There is the process that transformed Plato’s literary device Atlantis into a place that Blavatsky, Bailey, Steiner, Cayce and others treated as literal fact. And a new attempted synthesis among these lines will be the  The Phoenix Conspiracy, Talisman.

At the time of Blavatsky’s writings a rapid advance of a rational, scientific world-view was taking place, and this presented itself as a challenge with which the esoteric views had difficulty to compete.

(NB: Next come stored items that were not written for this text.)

Relaxed point defects in TiC2O6 (Pa-3)

Each is one defect in a periodic cell, named by the atoms that it adds and removes. Nearby atoms may have rearranged, and its site needn't be the most stable one. Unless it was free, the lattice is the bulk crystal's, which may come from another functional.

C in place of one O atom (C17O47Ti8, charge -2), loosely relaxed in r2SCAN:
72
Lattice="7.5233 7.5233 0 7.5233 0 -7.5233 0 7.5233 -7.5233" pbc="T T T"
Ti 7.559 7.568 -15.031
O 13.718 13.88 -14.418
O 11.878 12.779 -13.836
C 10.094 10.566 -13.731
C 12.709 13.706 -13.64
C 9.803 9.843 -12.642
O 12.566 14.51 -12.639
O 10.545 8.817 -12.274
O 8.784 10.066 -11.832
Ti 7.514 11.265 -11.263
Ti 15.02 11.288 -11.307
O 6.067 4.971 -10.736
O 12.697 8.768 -10.688
O 5.092 8.753 -10.649
O 8.653 4.431 -9.951
O 4.33 6.149 -10.033
O 6.845 9.93 -9.998
O 14.478 9.91 -10.034
C 5.128 5.159 -9.896
C 13.662 8.933 -9.875
O 8.772 11.878 -9.858
O 10.08 8.032 -9.769
C 6.057 8.946 -9.825
C 8.886 5.267 -8.995
O 4.978 4.354 -8.908
O 13.825 8.135 -8.883
C 9.857 8.902 -8.876
C 8.935 12.699 -8.899
O 8.048 6.23 -8.826
O 6.22 8.142 -8.845
O 10.659 9.903 -8.741
O 8.135 13.683 -8.733
O 9.891 5.133 -8.254
O 8.848 8.811 -8.089
O 9.92 12.543 -8.087
Ti 11.17 3.79 -7.499
Ti 7.493 7.521 -7.507
Ti 11.279 11.276 -7.529
O 5.2 10.1 -6.983
O 5.126 2.511 -6.94
O 6.164 6.212 -6.92
O 6.949 1.435 -6.287
O 4.358 5.106 -6.28
O 6.883 8.838 -6.268
O 8.762 6.887 -6.185
C 6.114 9.877 -6.157
O 10.034 10.696 -6.151
C 6.099 2.377 -6.107
C 5.167 6.092 -6.125
O 1.264 6.956 -6.114
C 1.407 6.104 -5.161
C 8.944 6.08 -5.205
O 4.966 6.936 -5.194
C 9.869 9.881 -5.178
O 6.324 10.671 -5.162
O 6.2 3.176 -5.122
O 0.559 5.146 -5.045
O 8.156 5.103 -5.012
O 10.672 8.893 -5.036
O 9.933 6.28 -4.41
O 8.908 10.05 -4.358
O 2.379 6.197 -4.342
Ti 11.273 7.524 -3.78
Ti 3.764 7.502 -3.749
O 6.207 5.076 -3.204
O 4.398 6.152 -2.538
O 2.486 0.582 -2.447
C 5.225 5.178 -2.368
C 2.339 1.44 -1.492
O 3.104 2.438 -1.404
O 5.081 4.365 -1.424
O 1.387 1.228 -0.649

C in place of one O atom (C17O47Ti8, charge +1, atomic moments summing to 0.6 μB), loosely relaxed in r2SCAN:
72
Lattice="7.5233 7.5233 0 7.5233 0 -7.5233 0 7.5233 -7.5233" pbc="T T T"
Ti 14.872 14.833 -14.957
C 9.808 9.988 -14.373
O 13.543 13.699 -14.37
O 11.714 12.653 -13.69
C 12.547 13.597 -13.528
C 9.775 9.598 -12.945
O 10.619 8.732 -12.579
O 12.456 14.451 -12.603
O 9.044 10.217 -12.118
Ti 7.484 3.768 -11.223
O 6.116 5.033 -10.654
O 5.125 8.785 -10.672
O 12.668 8.681 -10.626
O 7.048 9.8 -10.255
O 4.346 6.194 -10.008
O 14.413 9.908 -9.99
O 10.077 8.109 -9.891
C 6.158 8.936 -9.931
C 13.657 8.889 -9.852
O 8.749 11.882 -9.929
O 8.687 4.399 -9.837
C 5.149 5.203 -9.841
O 4.978 4.396 -8.865
C 8.898 5.247 -8.899
O 13.924 8.06 -8.903
O 6.291 8.231 -8.877
C 9.891 8.939 -8.926
C 8.925 12.653 -8.928
O 10.698 9.911 -8.756
O 8.094 6.218 -8.727
O 8.097 13.619 -8.713
O 9.926 5.109 -8.137
O 8.892 8.787 -8.14
O 9.906 12.488 -8.131
O 1.958 8.961 -7.71
Ti 11.287 3.857 -7.583
Ti 3.77 3.766 -7.509
Ti 7.505 7.611 -7.499
O 5.144 2.458 -6.968
O 6.154 6.334 -6.922
O 5.044 10.126 -6.837
O 6.973 1.34 -6.37
O 4.41 5.116 -6.284
O 6.861 8.969 -6.291
C 6.154 2.335 -6.204
C 5.196 6.116 -6.104
O 1.164 6.875 -6.133
O 8.754 7.043 -6.115
C 6.048 9.928 -6.063
O 10.062 10.69 -6.125
O 6.384 3.172 -5.273
C 1.374 6.077 -5.143
C 8.894 6.231 -5.143
O 5.017 6.891 -5.104
C 9.862 9.924 -5.124
O 6.222 10.694 -5.056
O 0.562 5.116 -4.95
O 8.13 5.216 -5.024
O 10.67 8.961 -4.881
O 2.374 6.25 -4.369
O 9.823 6.422 -4.272
O 8.86 10.102 -4.349
Ti 7.586 3.761 -3.852
Ti 3.719 0.037 -3.691
Ti 3.764 7.442 -3.72
O 6.156 4.899 -3.25
O 4.4 6.059 -2.564
C 5.23 5.094 -2.393
O 2.455 0.633 -2.201
O 3.291 2.613 -1.577
C 2.609 1.583 -1.405
O 5.14 4.352 -1.36

C in place of one O atom (C17O47Ti8, charge -1, atomic moments summing to 0.6 μB), loosely relaxed in r2SCAN:
72
Lattice="7.5233 7.5233 0 7.5233 0 -7.5233 0 7.5233 -7.5233" pbc="T T T"
Ti 7.567 7.565 -15.032
O 13.724 13.878 -14.421
O 11.865 12.795 -13.884
C 10.088 10.6 -13.683
C 12.704 13.715 -13.659
O 12.546 14.503 -12.654
C 9.803 9.831 -12.607
O 10.585 8.819 -12.334
O 8.795 10.024 -11.803
Ti 7.51 11.273 -11.258
Ti 15.015 11.288 -11.317
O 6.088 4.976 -10.723
O 5.108 8.753 -10.664
O 12.684 8.755 -10.677
O 14.463 9.916 -10.06
O 4.336 6.149 -10.049
O 6.849 9.944 -10.006
O 8.682 4.409 -9.942
C 5.133 5.16 -9.896
C 13.658 8.932 -9.877
O 8.765 11.896 -9.884
O 10.074 8.032 -9.791
C 6.068 8.947 -9.842
C 8.878 5.232 -8.977
O 4.976 4.356 -8.911
O 6.244 8.142 -8.865
O 13.841 8.143 -8.883
C 9.858 8.897 -8.887
C 8.939 12.708 -8.916
O 8.05 6.193 -8.8
O 10.651 9.898 -8.745
O 8.146 13.697 -8.745
O 9.881 5.088 -8.209
O 8.848 8.78 -8.102
O 9.921 12.534 -8.107
Ti 11.213 3.809 -7.536
Ti 7.484 7.532 -7.502
Ti 11.275 11.274 -7.535
O 5.14 10.078 -6.97
O 5.127 2.518 -6.932
O 6.149 6.249 -6.916
O 6.956 1.437 -6.294
O 4.357 5.111 -6.285
O 6.861 8.863 -6.272
O 8.733 6.899 -6.167
O 10.031 10.692 -6.161
C 6.107 2.379 -6.112
C 5.159 6.093 -6.116
O 1.267 6.947 -6.118
C 6.08 9.881 -6.146
C 1.412 6.107 -5.159
C 8.936 6.083 -5.199
O 4.973 6.914 -5.158
C 9.86 9.883 -5.186
O 6.278 10.688 -5.167
O 6.227 3.179 -5.124
O 0.572 5.143 -5.028
O 8.177 5.071 -5.038
O 10.663 8.9 -5.024
O 9.912 6.287 -4.395
O 8.885 10.053 -4.378
O 2.38 6.213 -4.335
Ti 11.269 7.529 -3.78
Ti 3.759 7.497 -3.739
O 6.208 5.064 -3.194
O 4.405 6.15 -2.531
O 2.506 0.6 -2.43
C 5.228 5.177 -2.363
C 2.354 1.447 -1.471
O 3.132 2.445 -1.378
O 5.08 4.362 -1.414
O 1.402 1.245 -0.632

Esotericism was not seen anymore as an integrative framework that explained the “hidden” (“true”) meaning of the world, as it was in the time when for example alchemy and astrology were accepted sciences, but more and more as a viewpoint outside the accepted norms.  When the hopes of constructing an alternative esoteric world view lost itself during the early part of the 20th century, anti-scientific attitudes became predominant within esoteric thought.

In Isis Unveiled Blavatsky erroneously claimed that Aristotle had been initiated into Egyptian wisdom, Pythagoras and Plato had learned all their philosophy from the books of Hermes Trismegistus (Isis Unveiled: 1, 144)

The Renaissance hermeticists however worked within a view of history in which their tradition was represented as an ancient philosophy, contemporary with Moses, only to have this legend gradually undermined by scholarly studies such as the philological work of Isaac Casaubon  long before Blavatsky  constructed  her first major work “Isis Unveiled.”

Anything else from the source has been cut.